Kellerman’s Bones, Flynn’s Knife, and Wiseman’s Crackpot

I wonder if I’m doomed to keep apologizing for cursory posts here — I do hope that, once I’ve got these two conferences behind me, I’ll be able to be a bit more expansive here, or at least a more frequent poster, but that won’t be ’til the end of June.

Meanwhile, I have done a bit of reading, including the latest paperback by Jonathan Kellerman, Bones. Ho-hum, yawn, snore . . . oh, sorry, were you saying something? These are always fairly credibly written, but the characters aren’t developing appreciably. Even the little French bulldog, Blanche, is a snooze here, and I’d rather enjoyed the sketch of her in the last book. The set-up has become too predictable in this series, sadly, with there inevitably being an episode in which “the good guys” are in physical danger in the second or third-to last chapter, but, of course, always emerge victorious by the end. The “bad guys” haven’t been interesting or even particularly convincing for several years. When Kellerman gets it all working, his novels really entertain, but there have been a number of ho-hums in the last few years and I’ll think twice about bothering next time.

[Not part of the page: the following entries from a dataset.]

Lattice="-4.9196 -8.521 0 -9.8392 0 0 0 0 -10.8317" pbc="T T T"
Si -10.886 -1.996 -10.783
O -4.635 -2.077 -10.319
O -7.259 -6.088 -10.066
O -12.177 -5.747 -10.088
O -9.425 -1.742 -10.146
O -9.799 -6.906 -9.86
O -4.718 -6.758 -9.723
O -2.055 -2.504 -9.606
Mg -5.455 -0.37 -9.534
O -6.866 -1.922 -9.302
Si -3.574 -2.391 -9.118
Si -6.126 -6.503 -8.99
Si -11.113 -6.3 -9.041
Si -8.437 -2.079 -8.905
O -11.599 -7.745 -8.399
O -6.597 -7.885 -8.309
O -8.806 -3.544 -8.335
O -3.989 -3.655 -8.237
O -3.761 -0.969 -8.241
O -10.737 -5.266 -7.914
O -5.983 -5.336 -7.884
O -8.628 -0.968 -7.737
Si -2.758 -0.009 -7.31
Si -12.524 -8.394 -7.159
Si -9.778 -4.17 -7.208
Si -5.068 -4.224 -7.157
O -8.657 -7.413 -6.679
O -13.394 -7.198 -6.577
O -10.735 -3.054 -6.585
O -5.986 -3.018 -6.619
O -8.922 -4.882 -6.053
O -1.967 -0.764 -6.144
O -6.553 -0.509 -6.114
O -4.234 -4.819 -5.909
Si -8.54 -6.331 -5.463
Si -1.196 -1.986 -5.422
Si -6.099 -1.92 -5.434
Si -3.632 -6.189 -5.316
O -7.021 -6.291 -4.935
O -11.985 -6.024 -4.733
O -4.67 -1.736 -4.711
O -9.67 -1.56 -4.67
O -7.207 -2.408 -4.382
O -2.188 -2.613 -4.327
O -4.578 -6.837 -4.181
O -9.514 -6.741 -4.248
Si -6.097 -6.663 -3.665
Si -10.97 -6.528 -3.583
Si -3.625 -2.375 -3.644
Si -8.596 -2.169 -3.609
O -4.09 -3.848 -3.163
O -6.613 -8.024 -2.979
O -9.097 -3.588 -3.014
O -11.421 -7.925 -2.91
O -6.136 -5.472 -2.575
O -10.935 -5.392 -2.437
O -3.467 -1.345 -2.4
O -8.4 -1.14 -2.377
Si -5.126 -4.338 -2.025
Si -9.977 -4.249 -1.835
Si -2.589 -0.139 -1.799
Si -7.402 -0.051 -1.732
O -5.937 -3.02 -1.604
O -8.483 -7.533 -1.145
O -10.854 -3.119 -1.102
O -13.202 -7.411 -1.039
O -4.301 -4.938 -0.765
O -9.048 -4.954 -0.705
O -6.469 -0.745 -0.575
O -1.629 -0.637 -0.593
Si -8.599 -6.345 -0.065
Si -6.248 -2.405 -0.099
Si -3.698 -6.221 -0.019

I’m still dipping in and out of The Sharper your Knife, the Less You Cry and enjoying it very much, especially since it’s set in Paris and I’m getting ready to head there in a few weeks.

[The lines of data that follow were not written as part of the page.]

Relaxed structures from a DFT study of the reaction GeH4(g) + Cl* → H* + GeH3Cl(g) (exchange with a surface group; the two bonds swap partners) at a surface Si atom on Cl-covered Si(110)

They can include metastable forms and reference structures, such as a clean host or a free molecule. Learned potentials proposed many of the starting structures, and made any amorphous part.

A slab (Cl12H12Si60), relaxed in r2SCAN+rVV10 with the first 24 atoms held:
84
Lattice="11.5311 0 0 0 10.8716 0 0 0 27.5" pbc="T T F"
H 0 0.499 6
H 3.844 0.499 6
H 7.687 0.499 6
H 1.922 3.578 6
H 5.766 3.578 6
H 9.609 3.578 6
H 0 5.934 6
H 3.844 5.934 6
H 7.687 5.934 6
H 1.922 9.014 6
H 5.766 9.014 6
H 9.609 9.014 6
Si 0 1.359 7.217
Si 3.844 1.359 7.217
Si 7.687 1.359 7.217
Si 1.922 2.718 7.217
Si 5.766 2.718 7.217
Si 9.609 2.718 7.217
Si 0 6.795 7.217
Si 3.844 6.795 7.217
Si 7.687 6.795 7.217
Si 1.922 8.154 7.217
Si 5.766 8.154 7.217
Si 9.609 8.154 7.217
Si 1.922 4.077 9.131
Si 5.765 4.077 9.131
Si 9.609 4.077 9.131
Si 0 5.434 9.128
Si 3.843 5.434 9.128
Si 7.687 5.434 9.128
Si 1.922 9.513 9.131
Si 5.765 9.513 9.131
Si 9.609 9.513 9.131
Si 0 10.87 9.128
Si 3.843 10.87 9.128
Si 7.687 10.87 9.128
Si 0 1.364 11.041
Si 3.843 1.364 11.041
Si 7.687 1.363 11.041
Si 1.921 2.713 11.048
Si 5.765 2.713 11.048
Si 9.609 2.713 11.048
Si -0.001 6.799 11.041
Si 3.843 6.799 11.041
Si 7.687 6.799 11.041
Si 1.921 8.149 11.048
Si 5.765 8.149 11.048
Si 9.609 8.149 11.048
Si -0.001 5.419 12.941
Si 3.843 5.419 12.941
Si 7.687 5.419 12.941
Si -0.001 10.855 12.941
Si 3.843 10.855 12.941
Si 7.687 10.855 12.941
Si 1.921 4.092 12.954
Si 5.765 4.091 12.954
Si 9.609 4.091 12.954
Si 1.921 9.527 12.954
Si 5.765 9.527 12.954
Si 9.609 9.527 12.954
Si -0.001 1.387 14.802
Si 3.843 1.387 14.801
Si 7.687 1.387 14.802
Si 1.921 2.682 14.817
Si 5.765 2.682 14.817
Si 9.608 2.682 14.817
Si -0.001 6.823 14.801
Si 3.843 6.823 14.802
Si 7.687 6.823 14.801
Si 1.921 8.118 14.817
Si 5.765 8.118 14.817
Si 9.608 8.118 14.817
Cl 0 0.555 16.672
Cl 3.843 0.554 16.67
Cl 7.685 0.554 16.671
Cl 1.922 3.447 16.717
Cl 5.764 3.445 16.717
Cl 9.608 3.445 16.718
Cl 3.843 5.991 16.672
Cl 7.687 5.99 16.671
Cl 11.529 5.99 16.671
Cl 1.921 8.883 16.717
Cl 5.765 8.882 16.718
Cl 9.609 8.881 16.718

A slab (Cl12GeH16Si60), relaxed in r2SCAN+rVV10 with the first 24 atoms held:
89
Lattice="11.5311 0 0 0 10.8716 0 0 0 27.5" pbc="T T F"
H 0 0.499 6
H 3.844 0.499 6
H 7.687 0.499 6
H 1.922 3.578 6
H 5.766 3.578 6
H 9.609 3.578 6
H 0 5.934 6
H 3.844 5.934 6
H 7.687 5.934 6
H 1.922 9.014 6
H 5.766 9.014 6
H 9.609 9.014 6
Si 0 1.359 7.217
Si 3.844 1.359 7.217
Si 7.687 1.359 7.217
Si 1.922 2.718 7.217
Si 5.766 2.718 7.217
Si 9.609 2.718 7.217
Si 0 6.795 7.217
Si 3.844 6.795 7.217
Si 7.687 6.795 7.217
Si 1.922 8.154 7.217
Si 5.766 8.154 7.217
Si 9.609 8.154 7.217
Si 1.922 4.077 9.133
Si 5.765 4.077 9.132
Si 9.609 4.077 9.133
Si 0 5.433 9.126
Si 3.843 5.434 9.127
Si 7.687 5.434 9.126
Si 1.922 9.513 9.133
Si 5.765 9.512 9.133
Si 9.609 9.513 9.133
Si 0 10.87 9.126
Si 3.844 10.869 9.126
Si 7.687 10.869 9.126
Si 0 1.363 11.039
Si 3.843 1.363 11.037
Si 7.687 1.364 11.037
Si 0 6.799 11.037
Si 3.843 6.799 11.039
Si 7.687 6.799 11.038
Si 1.921 2.713 11.053
Si 5.765 2.713 11.05
Si 9.609 2.713 11.053
Si 1.921 8.149 11.052
Si 5.765 8.148 11.053
Si 9.609 8.149 11.052
Si 0 5.419 12.934
Si 3.843 5.419 12.936
Si 7.687 5.419 12.935
Si 0 10.855 12.936
Si 3.843 10.852 12.932
Si 7.687 10.853 12.932
Si 1.921 4.091 12.962
Si 5.765 4.092 12.957
Si 9.609 4.091 12.963
Si 1.921 9.526 12.962
Si 5.765 9.525 12.962
Si 9.609 9.526 12.961
Si -0.001 1.384 14.797
Si 3.843 1.382 14.789
Si 7.687 1.383 14.789
Si 1.922 2.678 14.826
Si 5.764 2.676 14.818
Si 9.608 2.678 14.828
Si -0.001 6.819 14.794
Si 3.844 6.819 14.798
Si 7.686 6.818 14.796
Si 1.921 8.113 14.827
Si 5.765 8.114 14.829
Si 9.608 8.113 14.826
Cl 0.001 0.514 16.649
Cl 3.848 0.512 16.641
Cl 7.684 0.512 16.64
Cl 7.688 5.949 16.648
Cl 11.53 5.944 16.644
Cl 1.93 3.403 16.743
Cl 5.763 3.407 16.733
Cl 9.602 3.401 16.746
Cl 3.844 5.953 16.651
Cl 1.92 8.844 16.742
Cl 5.767 8.844 16.744
Cl 9.609 8.843 16.741
H 5.774 0.022 19.277
H 7.004 2.162 19.546
H 4.522 2.129 19.68
Ge 5.795 1.361 20
H 5.879 1.122 21.5

A slab (Cl12GeH16Si60), relaxed in r2SCAN+rVV10 with the first 24 atoms held:
89
Lattice="11.5311 0 0 0 10.8716 0 0 0 27.5" pbc="T T F"
H 0 0.499 6
H 3.844 0.499 6
H 7.687 0.499 6
H 1.922 3.578 6
H 5.766 3.578 6
H 9.609 3.578 6
H 0 5.934 6
H 3.844 5.934 6
H 7.687 5.934 6
H 1.922 9.014 6
H 5.766 9.014 6
H 9.609 9.014 6
Si 0 1.359 7.217
Si 3.844 1.359 7.217
Si 7.687 1.359 7.217
Si 1.922 2.718 7.217
Si 5.766 2.718 7.217
Si 9.609 2.718 7.217
Si 0 6.795 7.217
Si 3.844 6.795 7.217
Si 7.687 6.795 7.217
Si 1.922 8.154 7.217
Si 5.766 8.154 7.217
Si 9.609 8.154 7.217
Si 0 0 9.132
Si 3.843 0 9.132
Si 7.687 0 9.133
Si 1.922 4.079 9.127
Si 5.766 4.079 9.126
Si 9.609 4.078 9.127
Si 0 5.436 9.132
Si 3.844 5.436 9.132
Si 7.687 5.435 9.131
Si 1.922 9.514 9.127
Si 5.766 9.515 9.127
Si 9.609 9.515 9.126
Si 0 1.364 11.05
Si 3.843 1.364 11.05
Si 1.922 2.714 11.039
Si 5.765 2.713 11.037
Si 9.609 2.713 11.039
Si 7.688 6.8 11.049
Si 1.922 8.149 11.039
Si 5.766 8.149 11.04
Si 9.609 8.149 11.038
Si 7.687 1.363 11.053
Si 0 6.799 11.051
Si 3.844 6.8 11.052
Si 1.922 4.095 12.937
Si 5.765 4.094 12.933
Si 9.61 4.093 12.937
Si 1.921 9.529 12.937
Si 5.766 9.529 12.938
Si 9.61 9.53 12.936
Si 0 5.422 12.961
Si 3.844 5.422 12.96
Si 7.688 5.42 12.955
Si 0.001 10.858 12.957
Si 3.843 10.856 12.956
Si 7.687 10.857 12.963
Si 0.001 1.397 14.821
Si 3.843 1.396 14.819
Si 7.687 1.398 14.828
Si 1.922 2.692 14.796
Si 5.765 2.691 14.79
Si 9.61 2.692 14.798
Si 0 6.834 14.825
Si 3.844 6.833 14.826
Si 7.688 6.833 14.817
Si 1.922 8.128 14.799
Si 5.766 8.127 14.799
Si 9.609 8.129 14.795
Cl 5.756 3.554 16.644
Cl 0.002 0.65 16.729
Cl 3.848 0.652 16.728
Cl 7.681 0.668 16.743
Cl 1.922 3.548 16.655
Cl 9.615 3.545 16.657
Cl 3.843 6.095 16.737
Cl 7.692 6.083 16.724
Cl 11.529 6.093 16.736
Cl 1.924 8.983 16.658
Cl 5.774 8.98 16.659
Cl 9.599 8.987 16.652
H 7.822 4.023 19.23
H 5.694 5.291 19.342
Ge 6.768 4.595 20.165
H 6.141 3.468 20.971
H 7.411 5.602 21.105

A slab (Cl12GeH16Si60), relaxed in r2SCAN+rVV10 with the first 24 atoms held:
89
Lattice="11.5311 0 0 0 10.8716 0 0 0 27.5" pbc="T T F"
H 0 0.499 6
H 3.844 0.499 6
H 7.687 0.499 6
H 1.922 3.578 6
H 5.766 3.578 6
H 9.609 3.578 6
H 0 5.934 6
H 3.844 5.934 6
H 7.687 5.934 6
H 1.922 9.014 6
H 5.766 9.014 6
H 9.609 9.014 6
Si 0 1.359 7.217
Si 3.844 1.359 7.217
Si 7.687 1.359 7.217
Si 1.922 2.718 7.217
Si 5.766 2.718 7.217
Si 9.609 2.718 7.217
Si 0 6.795 7.217
Si 3.844 6.795 7.217
Si 7.687 6.795 7.217
Si 1.922 8.154 7.217
Si 5.766 8.154 7.217
Si 9.609 8.154 7.217
Si 1.922 4.075 9.138
Si 5.766 4.075 9.138
Si 9.609 4.076 9.138
Si 0 5.432 9.121
Si 3.843 5.432 9.119
Si 7.687 5.432 9.122
Si 1.922 9.511 9.139
Si 5.766 9.511 9.138
Si 9.609 9.511 9.138
Si 0 10.868 9.121
Si 3.844 10.868 9.122
Si 7.688 10.868 9.12
Si 0 1.363 11.027
Si 3.844 1.363 11.028
Si 7.688 1.364 11.025
Si 0 6.799 11.027
Si 3.844 6.8 11.022
Si 7.688 6.798 11.029
Si 1.922 2.712 11.064
Si 5.766 2.713 11.064
Si 9.609 2.713 11.064
Si 1.921 8.149 11.065
Si 5.766 8.148 11.064
Si 9.609 8.148 11.064
Si 0 5.416 12.915
Si 3.844 5.415 12.906
Si 7.688 5.416 12.918
Si -0.001 10.853 12.915
Si 3.843 10.852 12.917
Si 7.688 10.852 12.911
Si 1.922 4.088 12.983
Si 5.766 4.088 12.984
Si 9.61 4.087 12.985
Si 1.921 9.525 12.985
Si 5.766 9.525 12.982
Si 9.609 9.524 12.983
Si 0.001 1.372 14.773
Si 3.843 1.371 14.776
Si 7.687 1.37 14.769
Si 0.001 6.806 14.774
Si 3.845 6.809 14.758
Si 7.689 6.807 14.777
Si 1.923 2.666 14.853
Si 5.766 2.664 14.853
Si 9.609 2.663 14.854
Si 1.923 8.1 14.854
Si 5.767 8.101 14.851
Si 9.611 8.101 14.853
Cl 3.842 5.807 16.542
Cl 0.01 0.387 16.564
Cl 3.841 0.389 16.57
Cl 7.681 0.378 16.558
Cl 7.684 5.832 16.575
Cl 11.527 5.822 16.566
Cl 1.919 3.291 16.81
Cl 5.771 3.289 16.809
Cl 9.601 3.289 16.81
Cl 1.932 8.717 16.813
Cl 5.753 8.719 16.81
Cl 9.618 8.731 16.807
H 5.995 5.136 19.297
H 3.54 5.09 19.641
H 4.746 7.262 19.605
Ge 4.832 5.802 20.017
H 5.046 5.705 21.52

A slab (Cl11H13Si60), relaxed in r2SCAN+rVV10 with the first 24 atoms held:
84
Lattice="11.5311 0 0 0 10.8716 0 0 0 27.5" pbc="T T F"
H 0 0.499 6
H 3.844 0.499 6
H 7.687 0.499 6
H 1.922 3.578 6
H 5.766 3.578 6
H 9.609 3.578 6
H 0 5.934 6
H 3.844 5.934 6
H 7.687 5.934 6
H 1.922 9.014 6
H 5.766 9.014 6
H 9.609 9.014 6
Si 0 1.359 7.217
Si 3.844 1.359 7.217
Si 7.687 1.359 7.217
Si 1.922 2.718 7.217
Si 5.766 2.718 7.217
Si 9.609 2.718 7.217
Si 0 6.795 7.217
Si 3.844 6.795 7.217
Si 7.687 6.795 7.217
Si 1.922 8.154 7.217
Si 5.766 8.154 7.217
Si 9.609 8.154 7.217
Si 1.919 4.075 9.139
Si 5.766 4.078 9.116
Si 9.614 4.075 9.14
Si 0.001 5.443 9.141
Si 3.842 5.432 9.12
Si 7.69 5.431 9.117
Si 1.919 9.511 9.134
Si 5.766 9.517 9.133
Si 9.612 9.512 9.133
Si 0 10.868 9.12
Si 3.839 10.869 9.133
Si 7.693 10.87 9.134
Si 0 1.347 11.036
Si 5.768 2.695 11.007
Si 3.839 6.808 11.02
Si 7.691 6.809 11.014
Si 3.84 1.356 11.055
Si 7.695 1.355 11.058
Si 1.916 2.708 11.063
Si 9.617 2.709 11.065
Si -0.001 6.809 11.066
Si 1.925 8.16 11.064
Si 5.764 8.158 11.054
Si 9.605 8.161 11.062
Si 5.767 4.086 12.87
Si 3.845 5.405 12.887
Si 7.687 5.405 12.881
Si 0 10.822 12.924
Si 3.853 0.007 12.99
Si 7.677 0.01 12.995
Si 1.914 4.088 12.975
Si 9.617 4.089 12.977
Si 0.001 5.439 12.982
Si 1.945 9.517 12.993
Si 5.766 9.532 12.975
Si 9.584 9.52 12.993
Si 3.883 1.447 14.844
Si 11.529 1.354 14.766
Si 1.908 2.668 14.843
Si 9.619 2.67 14.845
Si 5.763 2.803 14.796
Si 3.869 6.758 14.767
Si 7.663 6.757 14.762
Si 5.766 8.09 14.814
Si 7.646 1.447 14.853
Si 0.002 6.844 14.863
Si 1.963 8.087 14.859
Si 9.57 8.085 14.857
H 5.753 3.611 16.036
Cl 3.97 5.736 16.549
Cl 7.564 5.728 16.539
Cl 11.526 0.375 16.566
Cl 3.953 0.645 16.733
Cl 7.588 0.641 16.741
Cl 0.002 6.03 16.744
Cl 5.766 8.825 16.729
Cl 1.818 3.392 16.762
Cl 9.721 3.389 16.765
Cl 2.103 8.836 16.764
Cl 9.428 8.831 16.764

And I just finished Adele Wiseman’s The Crackpot after picking up a New Canadian Library secondhand edition for $3.00. Such a bargain for this novel which I should have read years ago. How do these classics slip away from us? After all, I’m supposedly a Canadianist and have done all that required reading through coursework, comps, etc. Written in the 1970’s, set during the 1930’s and 1940’s primarily among Winnipeg’s Jewish community, the novel creates a character who cannot easily be described. Born to a blind father and crippled mother who were married to save their Old World village from a pogrom, Hoda grows up fat — cherished at home but ridiculed everywhere else. The solution she finds to keeping her and her father from poverty after her mother dies — gradually becoming her community’s prostitute after an accidental beginning — invites the reader to view her as pathetic, at first, but her acceptance of what life hands her, her perseverance and defiance and, especially, her determination to enjoy what’s possible to enjoy make this, incredibly, a stunningly redemptive and inspiring book. Without spoiling a central element of the plot, I will just say that Hoda’s story has Biblical proportions and with Danile’s blindness and what happens at a central point, Greek tragedy is also suggested. For some, then, the ending might seem too convenient, even banal, yet I found it congruent with Hoda’s overall approach, her ability to “block[ ] life’s kicks and [try] to catch a glimpse of life’s butterflies.”